The passing of Supreme Court Justice Antonin Scalia—and Sen. Mitch McConnell’s prompt declaration that the Senate would not confirm anyone President Obama nominates to replace him—has set off a furious debate about the historical precedent for rejecting a late-term president’s Supreme Court nominees. So it seems like a good time to revisit Kyle Kondik’s 2014 American Interest essay, “Watch the Courts,” which considered this very question:
Only twice in the post-Civil War era has a President presented with a Supreme Court vacancy failed to fill it before leaving office. The most recent instance was nearly half a century ago, in 1968, when Chief Justice of the United States Earl Warren announced his intention to retire upon the confirmation of his successor. Outgoing President Lyndon B. Johnson nominated Justice Abe Fortas, his longtime friend and confidante whom he had appointed to the court in 1965, to replace Warren as Chief Justice. The Democratic-controlled Senate refused to confirm him, though, and Johnson withdrew his nomination in October 1968, along with the nomination of Homer Thornberry, a Federal appellate judge Johnson had nominated to replace Fortas. Warren stayed on as Chief Justice, and it fell to Johnson’s successor, President Richard Nixon, to fill the seat. Nixon picked Warren Burger as Chief Justice.

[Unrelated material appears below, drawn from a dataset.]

[5.14, 0.0, 21.29], [7.7, 2.57, 21.97], [5.14, 0.0, 24.55], [7.7, 2.57, 25.23], [7.7, 0.05, 27.56], [4.95, 2.56, 27.39], [5.1, 0.03, 27.2], [7.99, 2.18, 30.44], [4.8, 0.84, 30.88], [5.14, 5.15, 7.2], [7.7, 7.7, 7.94], [7.7, 5.14, 10.18], [5.13, 7.71, 10.18], [5.14, 5.14, 9.77], [7.7, 7.7, 12.67], [5.14, 5.14, 13.35], [7.7, 7.7, 15.93], [5.14, 5.14, 16.61], [5.14, 7.7, 18.95], [7.7, 5.14, 18.95], [7.7, 7.7, 18.95], [5.14, 5.14, 21.29], [7.7, 7.7, 21.97], [5.14, 5.14, 24.55], [7.7, 7.7, 25.23], [7.71, 4.94, 27.75], [5.2, 7.67, 27.51], [5.18, 5.11, 27.18], [7.83, 7.69, 29.78], [5.5, 5.11, 31.84], [0.57, 2.84, 43.21], [9.0, 2.63, 43.02], [3.01, 8.62, 43.02], [1.7, 1.72, 42.09], [8.79, 2.84, 41.22], [2.79, 8.84, 41.18], [2.94, 0.47, 41.08], [9.99, 1.64, 40.15], [2.65, 8.97, 39.28], [2.81, 0.59, 39.19], [0.91, 0.44, 39.09], [10.01, 3.67, 38.2], [2.69, 0.73, 37.32], [0.77, 0.58, 37.22], [0.93, 2.48, 37.12], [3.91, 9.81, 36.28], [0.65, 0.7, 35.35], [0.79, 2.6, 35.23], [9.17, 2.48, 35.12], [1.96, 9.71, 34.45], [0.66, 2.69, 33.36], [9.01, 2.64, 33.22], [9.26, 4.52, 33.06], [-0.01, 2.85, 30.59], [2.62, 4.89, 43.21], [0.78, 4.68, 43.02], [5.06, 0.41, 43.02], [3.75, 3.77, 42.09], [0.57, 4.89, 41.22], [4.84, 0.62, 41.18], [4.99, 2.53, 41.08], [1.77, 3.7, 40.15], [4.71, 0.76, 39.28], [4.87, 2.65, 39.19], [2.96, 2.5, 39.09], [1.79, 5.73, 38.2], [4.74, 2.78, 37.31], [2.83, 2.63, 37.21], [2.99, 4.54, 37.12], [5.94, 1.58, 36.26], [2.71, 2.75, 35.33], [2.87, 4.66, 35.23], [0.96, 4.5, 35.18], [3.93, 1.55, 34.29], [2.78, 4.81, 33.33], [0.85, 4.6, 33.35], [0.98, 6.51, 33.14], [2.62, 3.53, 31.67], [4.68, 6.95, 43.21], [2.84, 6.74, 43.02], [7.11, 2.46, 43.02], [5.81, 5.82, 42.09], [2.63, 6.95, 41.22], [6.89, 2.68, 41.18], [7.04, 4.58, 41.08], [3.82, 5.75, 40.15], [6.76, 2.81, 39.28], [6.92, 4.7, 39.19], [5.02, 4.55, 39.09], [3.84, 7.78, 38.2], [6.8, 4.83, 37.31], [4.89, 4.68, 37.21], [5.04, 6.59, 37.12], [8.0, 3.66, 36.22], [4.77, 4.81, 35.34], [4.9, 6.72, 35.24], [3.0, 6.56, 35.13], [6.01, 3.53, 34.36], [4.76, 6.87, 33.37], [2.86, 6.77, 33.22], [3.05, 8.64, 33.21], [5.5, 8.11, 30.71], [6.73, 9.0, 43.21], [4.89, 8.79, 43.02], [9.17, 4.51, 43.02], [7.86, 7.88, 42.09], [4.68, 9.0, 41.22], [8.95, 4.73, 41.18], [9.1, 6.64, 41.08], [5.88, 7.81, 40.15], [8.81, 4.86, 39.28], [8.98, 6.76, 39.19], [7.07, 6.61, 39.09], [5.9, 9.84, 38.2], [8.85, 6.88, 37.31], [6.95, 6.73, 37.21], [7.1, 8.63, 37.14], [10.04, 5.68, 36.25], [6.83, 6.86, 35.32], [6.96, 8.78, 35.27], [5.07, 8.62, 35.19], [8.07, 5.68, 34.2], [6.83, 8.92, 33.46], [4.92, 8.74, 33.3], [5.12, 0.36, 33.19], [7.86, 7.71, 32.18], [8.79, 0.79, 43.21], [6.95, 0.57, 43.02], [0.95, 6.57, 43.02], [9.91, 9.93, 42.09], [6.74, 0.78, 41.22], [0.73, 6.79, 41.18], [0.88, 8.69, 41.08], [7.93, 9.86, 40.15], [0.6, 6.92, 39.28], [0.76, 8.81, 39.19], [9.13, 8.66, 39.09], [7.95, 1.62, 38.2], [0.63, 8.93, 37.31], [9.0, 8.79, 37.21], [9.15, 0.42, 37.12], [1.8, 7.71, 36.24], [8.87, 8.92, 35.33], [9.02, 0.57, 35.23], [7.12, 0.41, 35.17], [10.06, 7.69, 34.24], [8.89, 0.72, 33.36], [7.02, 0.56, 33.28], [7.1, 2.43, 33.13], [7.73, 10.05, 30.75]], "largest_force_eV_per_A": 0.049}, "notes_on_the_results": {"known_limit": "The crystals have begun to react or mix, which the values include, where atoms have lost at least half of their shortest bonds to their own crystal and are bonded to the other: 2 Ba of Ba₄As₂O (from O to O) and 3 Pd of PdCoO₂ (from O to As). Against measurements of liquid metals on crystals with a gap, this method's works of separation did worse than predicting no change. They are those of ideal, clean faces, and can be many times the measured ones, above all on diamond, SiC and nitrides. Our DFT code often warns that a k-mesh, which is shifted off Γ, lacks the crystal's symmetry. For 107 bulk crystals with that warning, the HSE06 gaps were within 0.1 eV of VASP's. Its effect on the slabs is untested.", "warnings": ["The Fermi level has reached r²SCAN's own valence band, whose carriers hold it back, so the barriers are less sure. The edges are read just behind the relaxed atoms.", "The joined cell has rearranged, moving an atom of Ba in Ba₄As₂O by 1.5 Å and an atom of Pd in PdCoO₂ by 3.0 Å, and another search could end elsewhere."]}, "run_times": ["structure search with the learned potential PET-MAD and D3 (204 atoms): 615 s on 16 vCPUs (AMD EPYC).", "r²SCAN+rVV10 potentials and edges of a bulk crystal in our DFT code (7 atoms): 6 s on 16 vCPUs (AMD EPYC).", "HSE06 band edges of a bulk crystal in our DFT code (7 atoms): 10 s on 16 vCPUs (AMD EPYC).", "r²SCAN+rVV10 relaxation of a slab in our DFT code, 5 runs (84 to 204 atoms): 78 to 1,060 s each on 16 vCPUs (AMD EPYC, Intel Xeon).", "r²SCAN+rVV10 single point of a slab in our DFT code, 2 runs (204 atoms): 566 to 599 s each on 60 vCPUs (AMD EPYC).", "r²SCAN+rVV10 single point of a slab in our DFT code, 3 runs (84 to 120 atoms): 231 to 287 s each on 16 vCPUs (AMD EPYC, Intel Xeon)."]}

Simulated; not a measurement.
{"formula": "La6GaGe2", "space_group": "Immm", "property": "Bader charges", "method": {"name": "r²SCAN, with Bader's analysis of the density", "program": "our DFT code", "known_error": "In our tests on over 100 crystals, our DFT code's and VASP's mean charges of an element differed by 0.01 e in the median, and by about 0.3 e at most, in perchlorates, where our DFT code's match a calculation with all the electrons."}, "notes": ["Sites are numbered by element in the order of the structure's list, and are given only where an element's atoms differ by 0.05 e or more.", "A Bader charge is not an oxidation state: in a salt it's usually smaller, and in an alloy it also counts how the atoms share the space.", "Our own script averages the atoms' charges, and gives any maximum of the density on a bond between two like atoms of a non-metal or metalloid to those atoms.", "Electrons between the atoms, as in an electride, count as an atom's unless the density has a maximum there."], "caution": "The crystal's structure or ground state is in some doubt; see the notes after the results.", "structure": {"cell": {"a": 9.998, "b": 10.527, "c": 10.548}, "sites": [["La", "8l", 0, 0.1962, 0.256], ["La", "8m", 0.2891, 0, 0.33], ["La", "8n", 0.2651, 0.1743, 0], ["Ga", "2a", 0, 0, 0], ["Ga", "2c", 0.5, 0.5, 0], ["Ge", "4g", 0, 0.3587, 0], ["Ge", "4j", 0.5, 0, 0.1179]], "relaxed_in": "r²SCAN", "starting_structure": "a calculated one from the Alexandria database"}, "values": {"mean_charges_e": {"La": 0.84, "Ga": -1.88, "Ge": -1.58}, "charges_of_unlike_sites_e": {"La1": 0.69, "La2": 0.95, "La3": 0.87, "Ga1": -1.72, "Ga2": -2.05, "Ge1": -1.6, "Ge2": -1.55}, "mean_basin_volumes_Å3": {"La": 30.0, "Ga": 37.7, "Ge": 29.9}}, "ground_state": {"method": "r²SCAN", "program": "our DFT code", "energy_above_hull_meV_per_atom": 65, "magnetic_order": "ferromagnetic", "kind_of_order_is_decided_in_this_method": false}, "notes_on_the_results": {"notes": ["The remaining notes are on the crystal's structure and ground state.", "The magnetic order is undecided, since the lowest states are too close to rank with confidence. DFT often gives a metal weak moments that the real one lacks, so this one's may not be real."]}, "run_times": {"this_property": ["Our DFT code, r²SCAN single point with Bader charges (18 atoms, 192 k-points, spin-polarised): 87 s on 16 vCPUs (AMD EPYC)."]}}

Prior to that, one has to go back to 1881 to find a court vacancy that was filled not by the sitting President but by his successor. President Rutherford B. Hayes made the controversial nomination of Stanley Matthews in 1881. The nomination came near the end of Hayes’s term, so the Senate did not act. New President James A. Garfield renominated Matthews, and he passed through the Senate by a slim 24–23 vote.
Kondik foresaw “a possible, and an historic, showdown over the Supreme Court” should a a vacancy open up during President Obama’s last two years in office, noting that a GOP refusal to consider any of President Obama’s nominees “would be just the latest escalation in a procedural arms race in the Senate.”
Ultimately, however, procedure and precedent—while important—are probably the wrong lenses through which to analyze the current situation. Due in part to Congressional polarization, in part to the weakening of the executive branch, and in part to the Supreme Court’s own increasing assertiveness, the nine Justices have more influence over American political life today than they have at almost any other time in our history. The stakes for replacing Justice Scalia could not be higher, and partisans on both sides understandably want to maneuver in a way that will increase their odds of achieving a favorable Supreme Court majority. Does anybody doubt that if Mitt Romney were president, Democrats held the Senate, and Justice Ruth Bader Ginsburg passed away, Republicans and Democrats would be making very different arguments today?
Though the debate in the coming months may be dominated by arguments about historical precedent and Senate procedure, it is ultimately a debate about power, and who gets to wield it.